Determine how many lines of the listing below hold the string "threshold". Reply only with the number.

• [Provided data]:
+ + + + +

Simulation summary

ordered Sr2Si0.5Ge0.5O4 (Cmmm) by rSCAN -> Sr2SiO4–Sr2GeO4 mixing energy (I4/mmm endmembers as reference) -1.589 meV per atom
Calculated properties

* organosilicate glass (SiCOH) with CH2 as a quarter of its bridges (modelled as Si32C16O48H32), one H2 molecule, at one cell's lowest site, centred 2.84 Å from the nearest atom of the undisturbed glass, closest contact H to H 2.79 Å, at rest: r²SCAN+rVV10 (remark: the glass is a bond-switching model) Bader charge of the molecule 0.00 e, bond length in the molecule 0.746 Å, largest displacement of an atom of the glass 0.06 Å, strain energy of the glass 0.00 eV
* P42/nmc tetragonal HfO<sub>2</sub> containing 12.5% tin on the metal sites, stress-free, one quasi-random Hf28Sn4O64 cell: DFT-r2SCAN (remark: not checked against measurements; the tetragonal cell is distorted, and is tetragonal only on average) mean optical permittivity 4.65
* CH2 adsorbed on Si0.5Ge0.5(100)-(2×1), with one H on each dimer atom, coverage 0.82 per nm², reacted: CH3 (with H from the surface, on Si): HSE06-D3//r²SCAN+rVV10 (remark: not checked against measurements; one random arrangement of the alloy; other products may be lower) reactive adsorption energy from the gas (negative if exothermic) -4.99 eV
* electron-impact ion-pair formation of Se⁺ and O⁻ from gas-phase SeO: r²SCAN-D4//ωB97X-D3(BJ) (remark: not checked against measurements) thermochemical threshold energy at 0 K 12.95 eV
* TiN (space group Fm-3m), free-standing 0.42 nm thick (100) film, 2 atomic layers: DFT-r2SCAN density of states at the Fermi level 0.579 states/(eV atom)
* gaseous SbO2, name: antimony dioxide: ωB97M-V without VV10//ωB97X-D3(BJ) dipole moment 4.01 D
* an isolated pair of neutral P and Tl atoms, lowest electronic state found, relative to the separate atoms: scalar-relativistic r²SCAN (remark: not checked against measurements) interaction energy (0.6 Å apart) 993.0 eV, interaction energy (0.7 Å apart) 597.8 eV, interaction energy (0.8 Å apart) 364.4 eV, interaction energy (0.9 Å apart) 223.7 eV
* Ge-Ge bond cleavage in Ge(GeH<sub>3</sub>)<sub>2</sub>F-GeH<sub>3</sub> (a cluster model of germanium) by OH⁻ in aqueous solution, 3 further explicit waters, etchant at 1 mol/L: ωB97M-V/SMD//B3LYP-D4 (remark: this method missed its lab check) electronic energy of the reactant complex relative to the separated reactants -36.1 kJ/mol, electronic energy of the product complex relative to the separated reactants -51.8 kJ/mol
First-principles data

formula  theory  remark  shortest Ir-Ir bond length at the adsorbate/surface interface [Å]  shortest C–Ir bond length between adsorbate and surface [Å]  shortest O–Ir bond length between adsorbate and surface [Å]  maximum C-C bond length within the adsorbate [Å]  intra-adsorbate Ir–C bond length [Å]  intra-adsorbate Ir–O bond length [Å]
IrOCp adsorbed on Ir(211)  rev-vdW-DF2  some starts fell apart, so it may be short-lived  2.56  2.21  2.03  1.49  2.12  1.89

Within r²SCAN + T-matrix and Boltzmann transport, the point defect Ni_i in Al1 N1 (1 × 10^20 defects per cm^3, each with charge +2 and 2 unpaired electrons, no phonon scattering by free carriers) (remark: this method missed its lab check on dopants that give free carriers; the defect's scattering is probably a little low; leaves out scattering by the defect's spin or reorientation) is found to have a ⟨τ_ph-def⁻¹⟩ at 2 THz of 0.75 ns⁻¹, a ⟨τ_ph-def⁻¹⟩ at 3 THz of 4.9 ns⁻¹, a ⟨τ_ph-def⁻¹⟩ at 4 THz of 22 ns⁻¹, a ⟨τ_ph-def⁻¹⟩ at 6 THz of 180 ns⁻¹, a ⟨τ_ph-def⁻¹⟩ at 8 THz of 120 ns⁻¹ and a ⟨τ_ph-def⁻¹⟩ at 12 THz of 150 ns⁻¹.
The point defect As_i in Si (charge +1, defect conc. 1E20 cm-3, w/o free-carrier scattering) was studied in PBEsol (partly with r²SCAN force constants) + T-matrix and Boltzmann transport (remark: the same calculation in r2SCAN missed its lab check on dopants that give free carriers; from a small supercell, whose images affect the defect strongly), where its ⟨τ_ph-def⁻¹⟩ at 1 THz equals 0.61 ns⁻¹, its ⟨τ_ph-def⁻¹⟩ at 1.5 THz equals 4.6 ns⁻¹, its ⟨τ_ph-def⁻¹⟩ at 2 THz equals 34 ns⁻¹, its ⟨τ_ph-def⁻¹⟩ at 3 THz equals 220 ns⁻¹, its ⟨τ_ph-def⁻¹⟩ at 4 THz equals 140 ns⁻¹ and its ⟨τ_ph-def⁻¹⟩ at 6 THz equals 150 ns⁻¹.
Within PBEsol (partly with r²SCAN force constants) + T-matrix and Boltzmann transport, the point defect C_O in Mg1 O1 (charge -2, defect conc. 1E20 cm-3, w/o free-carrier scattering) (remark: the same calculation in r2SCAN missed its lab check on dopants that give free carriers; the defect's scattering is probably a little low) is found to have a ⟨τ_ph-def⁻¹⟩ at 2 THz of 0.15 ns⁻¹, a ⟨τ_ph-def⁻¹⟩ at 3 THz of 0.77 ns⁻¹, a ⟨τ_ph-def⁻¹⟩ at 4 THz of 3.8 ns⁻¹, a ⟨τ_ph-def⁻¹⟩ at 6 THz of 64 ns⁻¹, a ⟨τ_ph-def⁻¹⟩ at 8 THz of 160 ns⁻¹ and a ⟨τ_ph-def⁻¹⟩ at 12 THz of 180 ns⁻¹.
Within r²SCAN + T-matrix and Boltzmann transport, the point defect Ga_Ge in Ge (charge -1, defect conc. 1E20 cm-3, w/o free-carrier scattering) (remark: this method missed its lab check on dopants that give free carriers) is found to have a ⟨τ_ph-def⁻¹⟩ at 0.5 THz of 0.0029 ns⁻¹, a ⟨τ_ph-def⁻¹⟩ at 1 THz of 0.050 ns⁻¹, a ⟨τ_ph-def⁻¹⟩ at 1.5 THz of 0.34 ns⁻¹, a ⟨τ_ph-def⁻¹⟩ at 2 THz of 4.4 ns⁻¹, a ⟨τ_ph-def⁻¹⟩ at 3 THz of 7.0 ns⁻¹ and a ⟨τ_ph-def⁻¹⟩ at 4 THz of 1.9 ns⁻¹.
Calculated properties

Crystal; Case; Method; Si 2p3/2 binding energy (referenced to the vacuum level, calibrated to one measured line) [eV]; Binding energy offset of the silicon 2p3/2 photoemission peak from the substrate's own peak [eV]; Initial-state component of the Si 2p3/2 binding energy shift with respect to the substrate line [eV]; Final-state contribution to the Si 2p3/2 core-level shift relative to the substrate peak [eV]
chlorine-passivated Si(111) surface with one Cl per outermost Si atom; "surface Si atom (bonded to Cl and 3 Si; 2.1 Å below the surface's top heavy atom; one of 9 alike)"; r2SCAN ΔSCF on r2SCAN+rVV10 geometries; 105.86; 0.79; 0.54; 0.25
First-principles data

| compound | case | functional | remark | result |
|---|---|---|---|---|
| amorphous phase of In-Ga-Zn-O with 4:1:1 cation stoichiometry | In atom (bonded to 5 O; 3.75 Å from the defect) at interstitial H (charge -1; as H on metal; nearest metals In at 1.9 Å, In at 2.0 Å, Ga at 2.8 Å, In at 3.0 Å and In at 3.1 Å) | HSE06 on r2SCAN geometries | such values missed their lab check, which had only other elements; a learned potential made the glass; usually not the lowest form at this charge | C_Q(¹¹⁵In) 302 MHz |
| TiSi(210) surface reaction TiI3* → TiI2* + I* (Si-terminated slab, cell edges b < c < a) | - | optB88-vdW//rev-vdW-DF2 | this method puts whole depositions too far uphill | reaction energy at infinite separation of the adsorbed species 0.56 eV |
| hafnon (HfSiO4) | Y at the Hf position (Y_Hf), charge state -1 | DFT-r2SCAN | such values missed their lab check | average change in oxygen 1s binding energy from its perfect-crystal value for 4 atoms 2.2 Å from the defect center (initial-state approximation) -0.76 eV; average change in oxygen 1s binding energy from its perfect-crystal value for 4 atoms 2.4 Å from the defect center (initial-state approximation) -0.64 eV |
| the reaction Cu(acac)2* → Cu(acac)* + acac* on Al-terminated θ-CuAl2(001) precovered with 2.7 C2H5 per nm² | 1.83 nm² cell, acac: acetylacetonate | harmonic transition-state theory on r2SCAN+rVV10//rev-vdW-DF2 | the same calculation in rev-vdW-DF2 missed its lab check on clean surfaces' barriers; the surface itself rearranges; a bond is so stretched that an adsorbate may be little more than its pieces; it may split as it lands; the saddle has no imaginary mode on a rigid slab; may be too fast, as any rise to the separated fragments isn't counted | log₁₀ of the forward rate constant kf (s⁻¹) at 200 °C 6.6; log₁₀ of the forward rate constant kf (s⁻¹) at 300 °C 7.6; log₁₀ of the forward rate constant kf (s⁻¹) at 400 °C 8.3 |
| amorphous InGaZnO4 of low density (4.75 g/cm³) | O atom (bonded to 1 In and 2 Ga; 3.51 Å from the defect) at interstitial H (charge +1; as a hydroxyl; nearest metals Ga at 2.4 Å, Zn at 2.6 Å, Ga at 3.2 Å, In at 3.2 Å and Ga at 3.4 Å) | DFT-r2SCAN | such values missed their lab check; a learned potential made the glass; includes a lasting rearrangement of the glass | ¹⁷O quadrupolar coupling constant C_Q 4.87 MHz; asymmetry parameter of the nuclear quadrupole interaction 0.42 |
| CoCp(CO)2 adsorbed on Mo(110), with half a layer of O in threefold hollows (2×1) | coverage 0.89 per nm², intact | rev-vdW-DF2 | - | shortest interfacial C-Mo bond, adsorbate C to substrate Mo 2.20 Å |
| otherwise saturated Cl/Si(001)-(2×1) surface | reaction Si3H8(g) → Si2H5* + SiH3* (dissociative adsorption) at the two atoms of one dimer (bare Si and bare Si), slab area 2.36 nm² per cell | transition-state theory on RPBE//r2SCAN+rVV10 | r2SCAN+rVV10 missed its lab check on barriers | log10 of the number of barrier crossings per second per free site from the gas at 1 Torr and 400 °C -8.9; log10 of the number of barrier crossings per second per free site from the gas at 1 Torr and 600 °C -6.9; log10 of the number of barrier crossings per second per free site from the gas at 1 Torr and 800 °C -5.6; log10 of the number of barrier crossings per second per free site from the gas at 1 Torr and 1000 °C -4.6 |
| gas-phase ion-pair formation e⁻ + Ti(SiH3)(OMe)3 → Ti(OMe)3⁺ + SiH3⁻ + e⁻ | - | B2GP-PLYP-D3(BJ)//ωB97X-D3(BJ) | not checked against measurements | thermochemical threshold at 0 K 7.37 eV |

Computed values

According to DFT (r2SCAN), Y<sub>2</sub>AsTe (space group #194) has a magnetic moment of 0.0 μB per atom.
At the DFT (r2SCAN) level, the nickel beryllium boride Ni<sub>4</sub>BeB<sub>4</sub> (space group #15) shows a magnetic moment of 0.0 μB per atom.
According to DFT (r2SCAN), double perovskite ZrMgLa<sub>2</sub>O<sub>6</sub> has a static dielectric constant of 33.
At the DFT (r2SCAN) level, the sodium tungsten oxide Na<sub>2</sub>WO<sub>4</sub> (space group #70) shows a density of 4.62 g/cm³, an energy above competing phases of 46 meV/atom and a cohesive energy of 5.36 eV/atom.
When CaCl2 (Pnnm) is measured, the volume is 28.09 Å³/atom (diffraction). At the r2SCAN+rVV10 level, rutile-type CaCl<sub>2</sub> shows a volume of 28 Å³ per atom.
According to HSE06 with spin-orbit coupling, Tl<sub>2</sub>TeS<sub>2</sub> (space group #36) has an excess of the least direct gap over the band gap by HSE06 with spin-orbit coupling of 0.30 eV and a narrowing of HSE06's band gap by spin-orbit coupling of 0.11 eV.
According to hybrid DFT (HSE06), Nb<sub>2</sub>Sn<sub>3</sub>CdBa<sub>6</sub>O<sub>18</sub> (space group #87) (carriers: holes) has a hole mass in HSE06, in the lightest direction of 0.46 mₑ, a density-of-states mass of the holes in HSE06 of 1.34 mₑ, an assured density-of-states mass of the holes in HSE06 of 1.34 mₑ, a complexity factor of the holes in HSE06 of 2.7, an assured complexity factor of the holes in HSE06 of 2.7 and a least vertical distance from the holes' band to the next, near its edge, in HSE06 of 0.95 eV.
According to hybrid DFT (HSE06), LuI2Br (space group C2) has a calculated least direct gap of 4.10 eV.
According to DFT (r2SCAN), LiIrGa (space group P63/mmc) has a share of sunlight that a flat surface absorbs of 37 %, a plasmonic quality −ε1/ε2 at 633 nm of 0.54, a reflectance at 633 nm of 61 %, a transmittance of daylight through a film 10 nm thick of 30 %, a contrast of the reflectance between polarisations at 633 nm of 22 points and a ratio of the second-greatest to the greatest of the three principal plasma energies of 1.
At the a learned potential, on a structure that the potential relaxed and DFT didn't level, the nickel beryllium silicide Ni<sub>4</sub>Be<sub>3</sub>Si<sub>3</sub> (space group #156) shows a volume by a learned potential, on a structure that it relaxed and DFT didn't of 11.00 Å³ per atom, a formation energy by a learned potential, on a structure that it relaxed and DFT didn't of -0.384 eV per atom and an energy above rivals by a learned potential, on a structure that it relaxed and DFT didn't of 56 meV per atom.
At the DFT (r2SCAN) level, CsTa(BO3)2 (space group R-3m) shows a density of 5.01 g/cm³, an energy above competing phases of 19 meV/atom and a cohesive energy of 6.58 eV/atom.
At the DFT (r2SCAN) level, MgCd2 (space group Pnma) (no spin) shows a density of 6.52 g/cm³, a cohesive energy of 1.34 eV/atom and a states at Fermi level of 0.336 per eV per atom.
Calculated properties

GeV2O5 (Cmcm) / r2SCAN / shear elastic modulus 85 GPa / E 223 GPa
lithium zirconium nitride (Li2Zr3N4) (P3m1) / PBEsol / shear elastic modulus 122 GPa / E 290 GPa
Y-Ag-In compound Y2Ag2In (P4/mbm) / r2SCAN / shear elastic modulus 28 GPa / E 75 GPa
LiCu5As2Se8 (P-4) / r2SCAN / shear elastic modulus 24 GPa / E 63 GPa
GdCu18In9Ga8O36 (P-3m1) / r2SCAN / shear elastic modulus 45 GPa / E 123 GPa
Be3Al2Ge3As8 (I-43m) / PBEsol / shear elastic modulus 47 GPa / E 116 GPa
V-Ni-Zn compound V3Ni10Zn (C2/m) / r2SCAN / shear elastic modulus 99 GPa / E 259 GPa
YSb4Te2 (R-3m) / r2SCAN+D4 / shear elastic modulus 16 GPa / E 43 GPa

| crystal | system | functional | remark | initial-state Si 2p core-level binding-energy shift relative to the perfect crystal, averaged over 4 atoms 2.4 Å from the defect center [eV] | initial-state Si 2p core-level binding-energy shift relative to the perfect crystal, averaged over 6 atoms 2.7 Å from the defect center [eV] | initial-state Si 2p core-level binding-energy shift relative to the perfect crystal, averaged over 5 atoms 4.5 Å from the defect center [eV] |
|---|---|---|---|---|---|---|
| Si | Be in an interstitial position (Be_i), q = +2 | r²SCAN | such values missed their lab check; one k-point can split like atoms by about 0.3 eV; the frozen core may make Si's shifts 10 to 20% too large | 0.97 | 0.91 | 0.55 |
DFT results

Formula, Symmetry, System, Functional, Result
InCu3O2, R-3m, -, WC, electronic DOS in a window of about ±0.2 eV centered on the Fermi energy 0.074 states/eV per atom
Hf2CN(10-10) slab, No. 164, film thickness 10.9 Å, WC, electronic DOS in a window of about ±0.2 eV centered on the Fermi energy 0.486 states/eV per atom
titanium disulphide, No. 164, "two-dimensional crystal, N = 5 layers", PBE, electronic DOS in a window of about ±0.2 eV centered on the Fermi energy 0.169 states/eV per atom
C11b tungsten silicide(100) slab, -, film thickness 9.7 Å, optB88-vdW, electronic DOS in a window of about ±0.2 eV centered on the Fermi energy 0.549 states/eV per atom
MnP-type NiSi, Pnma, "(001) surface, 5.6 Å film", PBEsol, electronic DOS in a window of about ±0.2 eV centered on the Fermi energy 0.648 states/eV per atom
iridium platinum oxide (IrPtO4), No. 113, "(100) face, film thickness 6.9 Å", LDA, electronic DOS in a window of about ±0.2 eV centered on the Fermi energy 0.833 states/eV per atom
MnPtAs, F-43m, -, PBE, electronic DOS in a window of about ±0.2 eV centered on the Fermi energy 0.267 states/eV per atom; average electron speed at the Fermi level 6.367 10⁵ m/s; spin polarization ratio near the Fermi energy 89.55 %; maximum site-projected spin moment 3.749 μ_B
cadmium monoxide, No. 225, -, WC, electronic DOS in a window of about ±0.2 eV centered on the Fermi energy 0.041 states/eV per atom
The (102) face of MnSbO(BO3) (space group Pnma, #62) was studied in r²SCAN+U, where its surface energy per unit area equals 0.62 J/m^2.
Cs5CI4 (space group P-1, #2) was studied in DFT (r2SCAN), where its modulus of rigidity equals 6 GPa and its elastic modulus (E) equals 14 GPa.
First-principles data

Task: estimate the r2SCAN meta-GGA result for interstitial hydrogen neighboring strontium at the hafnium position in monoclinic hafnia (P2$_{1}$/c) (spin magnetic moments of 1 and 0 μB in charge states 0 and -1, respectively) (remark: one charge is never the lowest (negative U); from an extrapolated curve; such barriers missed their lab check, and real ones can be far lower).
Answer: Marcus barrier height for electron trapping at the defect with charge 0 2.14 eV

Q: What does HSE06 hybrid DFT give for interstitial titanium in silicon (Si) (spin magnetic moments of 3 and 2 μB in charge states +1 and 0, respectively) (remark: this level is far from its measurements; such barriers missed their lab check, and real ones can be far lower)?
A: The Marcus barrier height for electron trapping at the defect with charge +1 is 0.01 eV.

Q: What does r2SCAN meta-GGA give for K on Ga's site in wurtzite GaN (P63mc) (net spin 1 μB at charge +1 and 2 μB at charge 0) (remark: the spin is unsure; may be a broken-symmetry spin state; other motions may carry the capture; such barriers missed their lab check, and real ones can be far lower)?
A: The Marcus barrier height for electron trapping at the defect with charge +1 is 2.28 eV.

Q: What does HSE06 hybrid DFT give for gold at the silicon position in α-quartz silica (P3$_{2}$21) (spin magnetic moments of 1 and 0 μB in charge states 0 and -1, respectively) (remark: the carrier changes its orbital on the way; such barriers missed their lab check, and real ones can be far lower)?
A: The Marcus barrier for hole capture in charge state -1 is 0.39 eV.

Task: estimate the r2SCAN meta-GGA result for interstitial hydrogen neighboring phosphorus at the silicon position in β-silicon nitride (spin magnetic moments of 1 and 0 μB in charge states +1 and 0, respectively) (remark: it has rearranged away from the named sites; one charge is never the lowest (negative U); from an extrapolated curve; such barriers missed their lab check, and real ones can be far lower).
Answer: Marcus barrier height for electron trapping at the defect with charge +1 2.07 eV, classical barrier for hole capture at charge state 0 (configuration-coordinate diagram) 0.04 eV and Marcus barrier for hole capture in charge state 0 0.05 eV

Task: estimate the r2SCAN meta-GGA result for a vacancy of C next to a vacancy of Si in 4H-SiC (P63mc) (on the hexagonal site of Si and the quasi-cubic site of C, net spin 2 μB at charge 0 and 1 μB at charge -1, in a metastable form at charge -1) (remark: the spin is unsure; such barriers missed their lab check, and real ones can be far lower).
Answer: Marcus barrier height for electron trapping at the defect with charge 0 0.40 eV, classical barrier for hole capture at charge state -1 (configuration-coordinate diagram) 1.72 eV and Marcus barrier for hole capture in charge state -1 1.49 eV

Task: estimate the HSE06 hybrid DFT result for carbon at the oxygen position in β-gallium(III) oxide (O site with Ga coordination number 3 and average bond distance 1.91 Å, supercell moment 0 μB for charge +2, 1 μB for charge +1, metastable atomic arrangement for charge +1) (remark: one charge is never the lowest (negative U); such barriers missed their lab check, and real ones can be far lower).
Answer: Marcus barrier height for electron trapping at the defect with charge +2 0.00 eV

Task: estimate the HISS result for an oxygen self-interstitial in bixbyite indium(III) oxide (net magnetization 0 μB (q = +2), 1 μB (q = +1), metastable geometry for q = +2) (remark: a lower electronic state was found; one vibration describes it poorly; from an extrapolated curve; such barriers missed their lab check, and real ones can be far lower).
Answer: Marcus barrier height for electron trapping at the defect with charge +2 0.08 eV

formula	system	theory	theoretical band gap in the photodiode [eV]
chalcopyrite MgSnSb₂	wavelength: 850, thickness: 1000, diameter: 20, bias: 1, gap: HSE06, bands: hse06	HSE06, with r2SCAN's spin-orbit correction	0.78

PET-MAD-S 1.6 (machine-learned potential) predicts that Hf2RhPd3 (space group P4mm) (remark: without LO-TO splitting) has a highest zone-center phonon of 199 cm-1.
MACE-MPA-0+D3(BJ) (machine-learned potential) gives the potassium mercury titanium selenide K2HgTiSe4 (space group I-42m) (remark: without LO-TO splitting) a highest zone-center phonon of 302 cm-1.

monoclinic PaNi2K3O6 (C2/m, monoclinic) by r2SCAN+U -> μ_Ni 1.70 μB
LaRh2Cu4 (I4/mmm) by r2SCAN -> μ_Rh 0.60 μB
CrFe5Al6 (Cmmm) by r2SCAN -> μ_Cr 2.47 μB
tetragonal NiCoCaAs2 (I-4m2, tetragonal) by r2SCAN -> μ_Co 1.35 μB, μ_Ni 0.35 μB
Ba4InGa3 (Pmm2) by r2SCAN -> μ_In 0.07 μB
Ag2BiMnS4 (Pmn21) by r2SCAN -> μ_Mn 3.78 μB
tetragonal PtRhCo2 (I4/mmm, tetragonal) by r2SCAN -> μ_Co 2.26 μB, μ_Rh 0.89 μB, μ_Pt 0.44 μB
tetragonal GaFe5Sc2B2 (P4/mbm, tetragonal) by r2SCAN -> μ_Sc -0.38 μB, μ_Ga -0.07 μB, μ_B -0.18 μB
tetragonal Fe2SrBaO6 (P4/mmm, tetragonal) by r2SCAN+U -> μ_Fe 3.52 μB
Sc12Co6Te (Im-3) by r2SCAN -> μ_Sc -0.08 μB, μ_Co 0.55 μB
trigonal NiRbAsBr6 (P312, trigonal) by r2SCAN+U+rVV10 -> μ_Ni 1.65 μB, μ_Br 0.04 μB
CdCr4Se8 (F-43m) by r2SCAN -> μ_Cr 2.83 μB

* 4H-zinc sulfide: PET-OMAD-S (machine-learned potential) V/N 19.2 Å³/atom; vs expt.: volume 19.81 Å³/atom (4-layer polytype, diffraction)
* FeNiSeTe (P3m1, #156), 1 + 1 superlattice: PBE N(E) within ~0.4 eV of EF 1.113 states/eV per atom, spin polarisation near the Fermi level -42.29 %, maximum spin magnetic moment on a single atom 2.358 μB
* Pb2Sn2S2TeSe (Pm, #6), 1 + 1 superlattice: optB88-vdW formation energy -0.54 eV per atom
* HZO (P-4m2, #115): PBEsol a-axis length 3.569 Å, unit cell dimension c 5.154 Å, density ρ 8.440 g cm⁻³, avg. NN distance rNN 2.067 Å, mean nearest-neighbour (NN) distance of zirconium for a coordination number of 4 2.073 Å
* ZrTi (P-3m1), 2 + 2 superlattice: revPBE calculated Eg 0.00 eV
* AlInPAs (R3m, #160): PBE density ρ 4.127 g cm⁻³, avg. NN distance rNN 2.453 Å, a-axis length 4.134 Å, unit cell dimension c 20.20 Å, mean nearest-neighbour (NN) distance of indium for a coordination number of 4 2.583 Å
* Fe4PdPtNi2 (P4/mmm, #123), 1 + 1 superlattice: PBEsol net spin moment 1.64 μB per atom
* Ag2GaAlS4 (I-4): PET-OMAD-S (machine-learned potential) C44 22.13 GPa, maximum zone-centre phonon frequency ω_max of the modelled cell 420.5 cm-1
* Co2NiPdSi3Ge (Pm, #6), 2 + 2 superlattice: PBEsol N(E) within ~0.4 eV of EF 0.384 states/eV per atom
* Hg2Zn2TeSSe2 (R3m, #160), 1 + 1 superlattice: HSE06 calculated Eg 0.00 eV
* PtS2, sheet, two layers, parallel, S over S: r2SCAN calculated minimum vertical band gap 1.669 eV
* Ni7Sn2Si2 (P3m1, #156), 4 + 4 superlattice: PBE N(E) within ~0.4 eV of EF 0.575 states/eV per atom
* GaInO3 (Cm, #8): PBEsol mean nearest-neighbour (NN) distance of indium for a coordination number of 4 2.090 Å
* CoNiSi4 (P4/nmm, #129), 2 + 2 superlattice: LDA calculated Eg 0.00 eV
* manganese arsenide (P63/mmc, #194): PBEsol net spin moment 1.23 μB per atom; vs expt.: saturation moment per atom 1.7 μB (NiAs type, 0 K)
* Bi3N4, two-dimensional crystal: PET-OMAD-S (machine-learned potential) (remark: doubtful: it includes the strain energy of another functional's geometry) formation energy 1.01 eV per atom
* Co3Ni3N2 (P321, #150), 1 + 1 superlattice: PBE (remark: doubtful: it includes the strain energy of another functional's geometry) formation energy 0.09 eV per atom
* Al2AsP (P3m1, #156), 1 + 1 superlattice: GW (G0W0@PBE) calculated Eg 2.42 eV
* SrCaScReO6 (F-43m, #216), 1 + 1 superlattice: WC N(E) within ~0.4 eV of EF 0.385 states/eV per atom
* MgCdSi2As2P2 (C2), 1 + 1 superlattice: MACE-MPA-0 (machine-learned potential) isotropic shear modulus μ (Hill approximation) 26.63 GPa, polycrystalline Young's modulus (Hill) 71.36 GPa, maximum zone-centre phonon frequency ω_max of the modelled cell 422.8 cm-1, Voigt-Reuss-Hill Poisson ratio ν_VRH 0.340, longitudinal sound speed in the polycrystalline material 5.461 km/s, transverse sound velocity vt of the polycrystalline aggregate 2.691 km/s
* Pt2SeTe, two-dimensional crystal, two layers, turned 180°, Se over Te: LDA (remark: doubtful) vacuum work function 4.81 eV
* In2SeS, two-dimensional crystal: PBE+D3(BJ) a-axis length 3.949 Å, avg. NN distance rNN 2.599 Å, geometric thickness (center to center of the outermost atoms) 5.288 Å
* InGaSSe, two-dimensional crystal, two layers, parallel, Se over a hollow: r2SCAN+D3(BJ) (remark: doubtful) electron affinity (EA) 4.76 eV
* HfZrCr2C2N2 (P3m1, #156), 1 + 1 superlattice: MACE-MPA-0 (machine-learned potential) (remark: not the ground state) V/N 10.5 Å³/atom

+ + + + +

• [Your solution]: 2